Halladay, in his first year on the ballot, was about as dominant as they come as a starting pitcher. He played in both leagues, throwing in his first 12 seasons with the Blue Jays and final four years with the Phillies, and finished with a 203-105 record. Winning 66 percent of his decisions ranks “Doc” 20th best in the history of the game. Halladay won two Cy Young Awards, had five 200-plus-strikeout seasons, logged 200 or more innings and led the league in complete games seven times. For his career, Halladay had 67 complete games, which is the most since he debuted in 1998.
Halladay, who like Mussina won’t have a logo on his Hall of Fame plaque, threw only the second no-hitter in postseason in 2010.
Halladay’s election into the Hall of Fame comes 14 months after his untimely death. He was killed when a plane he was flying crashed into the Gulf of Mexico on Nov. 7, 2017. He was just 40 years old.
His fellow Hall of Famers reminisced on stage during the press conference about what made Halladay a great pitcher.
Rivera said he and Halladay were talking in the outfield about pitching in 2008, and Rivera taught him the grip for his cutter.

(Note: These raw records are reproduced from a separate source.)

Relaxed crystal structures

NaLaMg7As6 (P312), relaxed in r2SCAN:
{"group": "P312", "cell": {"a": 7.522, "c": 7.089}, "sites": [["Mg", "1a", 0, 0, 0], ["La", "1c", "1/3", "2/3", 0], ["Na", "1e", "2/3", "1/3", 0], ["As", "6l", 0.3266, -0.0029, 0.2493], ["Mg", "6l", 0.3342, 0.0034, 0.6353]]}

K2NaLaAs2 (Ibam), relaxed in r2SCAN:
{"group": "Ibam", "cell": {"a": 7.373, "b": 15.149, "c": 7.449}, "sites": [["La", "4a", 0, 0, 0.25], ["Na", "4b", 0.5, 0, 0.25], ["As", "8j", 0.2397, 0.0985, 0], ["K", "8j", 0.1778, 0.3141, 0]]}

Cs2KLaAs2 (Ibam), relaxed in r2SCAN:
{"group": "Ibam", "cell": {"a": 7.87, "b": 16.44, "c": 7.779}, "sites": [["La", "4a", 0, 0, 0.25], ["K", "4b", 0.5, 0, 0.25], ["As", "8j", 0.2095, 0.0951, 0], ["Cs", "8j", 0.2193, 0.3149, 0]]}

Relaxed structures: WMoS4

Biaxial strain was applied to WMoS4 in the (0001) plane. Positive strain is tensile. The atoms and the rest of the lattice relaxed, so that the only stress is the imposed one.

WMoS4 (P-6m2), +4.5% biaxial strain in the (0001) plane, relaxed in PBE+D3(BJ) (VASP):
{"group": "P-6m2", "cell": {"a": 3.293, "c": 11.932}, "sites": [["Mo", "1e", "2/3", "1/3", 0], ["S", "2h", "1/3", "2/3", 0.1274], ["S", "2i", "2/3", "1/3", 0.3719], ["W", "1d", "1/3", "2/3", 0.5]]}

WMoS4 (P-6m2), +4.5% biaxial strain in the (0001) plane, other dimensions held, relaxed in PBE+D3(BJ) (VASP):
{"group": "P-6m2", "cell": {"a": 3.293, "c": 12.101}, "sites": [["Mo", "1e", "2/3", "1/3", 0], ["S", "2h", "1/3", "2/3", 0.1258], ["S", "2i", "2/3", "1/3", 0.3736], ["W", "1d", "1/3", "2/3", 0.5]]}
Relaxed crystal structures

Co2Al (P-3m1), relaxed in r2SCAN:
{"group": "P-3m1", "cell": {"a": 4.017, "c": 4.918}, "sites": [["Co", "1a", 0, 0, 0], ["Co", "1b", 0, 0, 0.5], ["Co", "2d", "1/3", "2/3", 0.1585], ["Al", "2d", "1/3", "2/3", 0.6653]]}

Co2Al (P4/mmm), relaxed in r2SCAN:
{"group": "P4/mmm", "cell": {"a": 2.817, "c": 8.591}, "sites": [["Co", "1a", 0, 0, 0], ["Co", "2h", 0.5, 0.5, 0.1586], ["Co", "1d", 0.5, 0.5, 0.5], ["Al", "2g", 0, 0, 0.3334]]}

Na8Sr (I4/mmm), relaxed in r2SCAN:
{"group": "I4/mmm", "cell": {"a": 12.912, "c": 4.351}, "sites": [["Na", "8h", 0.3243, 0.3243, 0], ["Na", "8i", 0.3311, 0, 0], ["Sr", "2a", 0, 0, 0]]}

CuAg (P4/mmm), relaxed in r2SCAN:
{"group": "P4/mmm", "cell": {"a": 2.797, "c": 3.682}, "sites": [["Cu", "1a", 0, 0, 0], ["Ag", "1d", 0.5, 0.5, 0.5]]}

Relaxed structures: In2PAs

In strained In2PAs, one As atom in 8 was replaced by Si or S. All runs used one cell of 32 atoms, in which the atoms and the lattice normal to the strained plane relaxed.

In2PAs (C222), under +1% of biaxial strain in the (110) plane ({100} on the underlying cubic axes), relaxed in PBE (Quantum ESPRESSO):
{"group": "C222", "cell": {"a": 6.0, "b": 6.137, "c": 6.131}, "sites": [["As", "2a", 0, 0, 0], ["In", "4k", 0.25, 0.25, 0.7413], ["P", "2c", 0, 0.5, 0.5]]}

Si substituting for As in In2PAs (C222), under +1% of biaxial strain in the (110) plane ({100} on the underlying cubic axes), 1 in 8, relaxed in PBE (Quantum ESPRESSO):
{"group": "I222", "cell": {"a": 11.967, "b": 12.262, "c": 12.274}, "sites": [["As", "2b", 0, 0.5, 0.5], ["As", "2c", 0, 0, 0.5], ["As", "2d", 0, 0.5, 0], ["As", "8k", 0.2492, 0.0008, 0.2492], ["In", "8k", 0.121, 0.1275, 0.1209], ["In", "8k", 0.1247, 0.129, 0.6258], ["In", "8k", 0.1255, 0.3697, 0.8747], ["In", "8k", 0.1256, 0.3709, 0.3751], ["P", "8k", 0.0009, 0.2501, 0.25], ["P", "8k", 0.2496, 0.2498, 0.5007], ["Si", "2a", 0, 0, 0]]}

S substituting for As in In2PAs (C222), under +1% of biaxial strain in the (110) plane ({100} on the underlying cubic axes), 1 in 8, relaxed in PBE (Quantum ESPRESSO):
{"group": "I222", "cell": {"a": 12.016, "b": 12.262, "c": 12.274}, "sites": [["As", "2b", 0, 0.5, 0.5], ["As", "2c", 0, 0, 0.5], ["As", "2d", 0, 0.5, 0], ["As", "8k", 0.2489, 0.0014, 0.751], ["In", "8k", 0.1244, 0.3703, 0.3748], ["In", "8k", 0.1253, 0.1299, 0.6243], ["In", "8k", 0.1255, 0.3715, 0.8744], ["In", "8k", 0.126, 0.1305, 0.1262], ["P", "8k", 0.0013, 0.2495, 0.7507], ["P", "8k", 0.2489, 0.2492, 0.9988], ["S", "2a", 0, 0, 0]]}
Relaxed crystal structures

Ni7CuAs (P42/mnm), relaxed in PBEsol:
{"group": "P4_2/mnm", "cell": {"a": 10.515, "c": 3.503}, "sites": [["As", "4f", 0.2534, 0.2534, 0], ["Cu", "4f", 0.0819, 0.0819, 0], ["Ni", "4f", 0.4163, 0.4163, 0], ["Ni", "8i", 0.0829, 0.4188, 0], ["Ni", "8i", 0.0817, 0.7489, 0], ["Ni", "8i", 0.2489, 0.5838, 0]]}

Relaxed structures: Hf3Si2

One point defect at a time was put into Hf3Si2: Si vacancy; Hf vacancy (6-fold site). The perfect cell has 30 atoms. Its lattice was held, and the atoms relaxed.

A neutral Si vacancy in Hf3Si2 (P4/mbm), 30-atom cell, relaxed in r2SCAN (VASP):
{"group": "Amm2", "cell": {"a": 10.976, "b": 9.889, "c": 9.889}, "sites": [["Hf", "2b", 0.5, 0, 0.3257], ["Hf", "2b", 0.5, 0, 0.6735], ["Hf", "4c", 0.166, 0, 0.6726], ["Hf", "4c", 0.1674, 0, 0.3299], ["Hf", "4d", 0, 0.2474, 0.2513], ["Hf", "4e", 0.5, 0.1726, 0.9992], ["Hf", "8f", 0.1653, 0.1732, 0.9983], ["Hf", "8f", 0.3303, 0.2494, 0.2503], ["Si", "2a", 0, 0, 0.8773], ["Si", "4c", 0.3305, 0, 0.1232], ["Si", "4c", 0.3326, 0, 0.8752], ["Si", "4d", 0, 0.1237, 0.5013], ["Si", "8f", 0.333, 0.1243, 0.5]]}

A neutral Si vacancy in Hf3Si2 (P4/mbm), 30-atom cell, relaxed in PBEsol (VASP):
{"group": "Amm2", "cell": {"a": 10.822, "b": 9.867, "c": 9.867}, "sites": [["Hf", "2b", 0.5, 0, 0.3253], ["Hf", "2b", 0.5, 0, 0.6737], ["Hf", "4c", 0.166, 0, 0.6732], ["Hf", "4c", 0.1667, 0, 0.3278], ["Hf", "4d", 0, 0.2477, 0.2514], ["Hf", "4e", 0.5, 0.1734, 0.9989], ["Hf", "8f", 0.165, 0.1733, 0.9991], ["Hf", "8f", 0.3303, 0.2494, 0.2505], ["Si", "2a", 0, 0, 0.878], ["Si", "4c", 0.331, 0, 0.1231], ["Si", "4c", 0.3325, 0, 0.8754], ["Si", "4d", 0, 0.1235, 0.5012], ["Si", "8f", 0.3326, 0.124, 0.4998]]}

A neutral Hf vacancy (6-fold site) in Hf3Si2 (P4/mbm), 30-atom cell, relaxed in r2SCAN (VASP):
{"group": "Amm2", "cell": {"a": 10.976, "b": 9.889, "c": 9.889}, "sites": [["Hf", "2b", 0.5, 0, 0.8247], ["Hf", "4c", 0.1662, 0, 0.1738], ["Hf", "4c", 0.1667, 0, 0.8274], ["Hf", "4d", 0, 0.2497, 0.2504], ["Hf", "4e", 0.5, 0.1728, 0.5011], ["Hf", "8f", 0.1683, 0.1738, 0.4997], ["Hf", "8f", 0.3344, 0.2494, 0.25], ["Si", "2a", 0, 0, 0.3764], ["Si", "2a", 0, 0, 0.6236], ["Si", "4c", 0.3316, 0, 0.6226], ["Si", "4c", 0.3371, 0, 0.3731], ["Si", "4d", 0, 0.124, 0.0016], ["Si", "8f", 0.3341, 0.123, 0.0007]]}

A neutral Hf vacancy (6-fold site) in Hf3Si2 (P4/mbm), 30-atom cell, relaxed in PBEsol (VASP):
{"group": "Amm2", "cell": {"a": 10.822, "b": 9.867, "c": 9.867}, "sites": [["Hf", "2b", 0.5, 0, 0.8228], ["Hf", "4c", 0.1667, 0, 0.1747], ["Hf", "4c", 0.167, 0, 0.8271], ["Hf", "4d", 0, 0.2498, 0.2503], ["Hf", "4e", 0.5, 0.1738, 0.5015], ["Hf", "8f", 0.1685, 0.1744, 0.4993], ["Hf", "8f", 0.3349, 0.25, 0.7504], ["Si", "2a", 0, 0, 0.3766], ["Si", "2a", 0, 0, 0.6237], ["Si", "4c", 0.3314, 0, 0.6221], ["Si", "4c", 0.34, 0, 0.3713], ["Si", "4d", 0, 0.1241, 0.0019], ["Si", "8f", 0.3349, 0.1228, 0.0016]]}
Relaxed structures: YbCuSb

Films of YbCuSb with (11-20) faces were cut to different thicknesses. Each has the bulk's composition, and bare surfaces. The in-plane lattice was held at the bulk's, and all atoms relaxed.

YbCuSb (P63mc), relaxed in PBEsol:
{"group": "P6_3mc", "cell": {"a": 4.456, "c": 7.22}, "sites": [["Cu", "2b", "1/3", "2/3", 0.2796], ["Sb", "2b", "1/3", "2/3", 0.7028], ["Yb", "2a", 0, 0, 0.4709]]}

The (11-20) surface of YbCuSb (P63mc), 4.5 Å film, relaxed in PBEsol:
12
Lattice="7.2216 0 0 0 7.7174 0 0 0 15.2333" pbc="T T F"
Yb 3.73 3.852 6.239
Sb 1.524 1.446 6.335
Sb 5.92 6.276 6.335
Cu 6.192 1.187 6.768
Cu 1.25 6.537 6.771
Yb 0.112 3.862 7.468
Yb 3.722 0.003 7.766
Cu 2.581 2.678 8.465
Cu 4.861 5.045 8.462
Sb 5.135 2.418 8.899
Sb 2.309 5.306 8.898
Yb 0.119 0.012 8.995

The (11-20) surface of YbCuSb (P63mc), 6.7 Å film, relaxed in PBEsol:
18
Lattice="7.2216 0 0 0 7.7174 0 0 0 17.4625" pbc="T T F"
Sb 2.303 1.267 6.346
Sb 5.914 6.457 6.346
Cu 4.925 1.164 6.643
Yb 0.151 3.582 6.556
Yb 3.762 4.143 6.556
Cu 1.315 6.561 6.643
Yb 0.134 0.367 8.731
Cu 2.427 2.433 8.731
Sb 5.354 2.677 8.731
Sb 1.743 5.047 8.731
Cu 6.038 5.292 8.731
Yb 3.745 7.357 8.731
Cu 4.926 1.164 10.819
Cu 1.315 6.561 10.819
Yb 0.151 3.582 10.906
Yb 3.762 4.143 10.906
Sb 2.303 1.267 11.117
Sb 5.914 6.457 11.117

The (11-20) surface of YbCuSb (P63mc), 8.9 Å film, relaxed in PBEsol:
24
Lattice="7.2216 0 0 0 7.7174 0 0 0 19.6917" pbc="T T F"
Sb 2.258 1.307 6.399
Sb 5.869 6.419 6.4
Cu 4.935 1.122 6.633
Yb 0.254 3.793 6.564
Yb 3.863 3.934 6.562
Cu 1.33 6.602 6.631
Cu 1.764 2.538 8.712
Sb 5.73 2.572 8.685
Sb 2.122 5.155 8.686
Cu 5.369 5.189 8.712
Yb 0.174 0.048 8.788
Yb 3.785 7.68 8.79
Yb 3.785 3.82 10.903
Yb 0.174 3.906 10.902
Sb 2.12 1.296 11.007
Cu 5.375 1.33 10.98
Cu 1.759 6.397 10.98
Sb 5.733 6.43 11.006
Yb 3.864 0.075 13.128
Cu 1.324 2.746 13.059
Cu 4.941 4.984 13.06
Yb 0.252 7.651 13.13
Sb 5.869 2.561 13.293
Sb 2.258 5.167 13.292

“Actually, he was throwing the pitch, and Derek (Jeter) and all the hitters from my team were mad at me,” Rivera said. “As a matter of fact, I got fined by our kangaroo court because Halladay was so good against us, and they blamed me. I said, ‘You guys didn’t hit the ball, not me.’”
Mussina thought his counterpart Halladay had tremendous stuff. Martinez, who hit .444 lifetime against Halladay, always remembers the movement Halladay put on the ball.
“He could move it in two directions,” Martinez said. “He could sink really hard, would use both sides of the plate, and also would cut it, and he will throw a breaking ball, too. Pitchers that can do that is very difficult.”
Halladay had Hall of Fame type stuff, just like Rivera and Mussina. And just like Rivera and Mussina, Martinez had success against him.
All four guys will now be forever linked together for the Hall of Fame Class of 2019.
“Guys, you’re now teammates forever on the greatest team ever assembled, the Hall of Fame team, giving you all lifetime contracts,” Idelson said. “You can’t go anywhere.”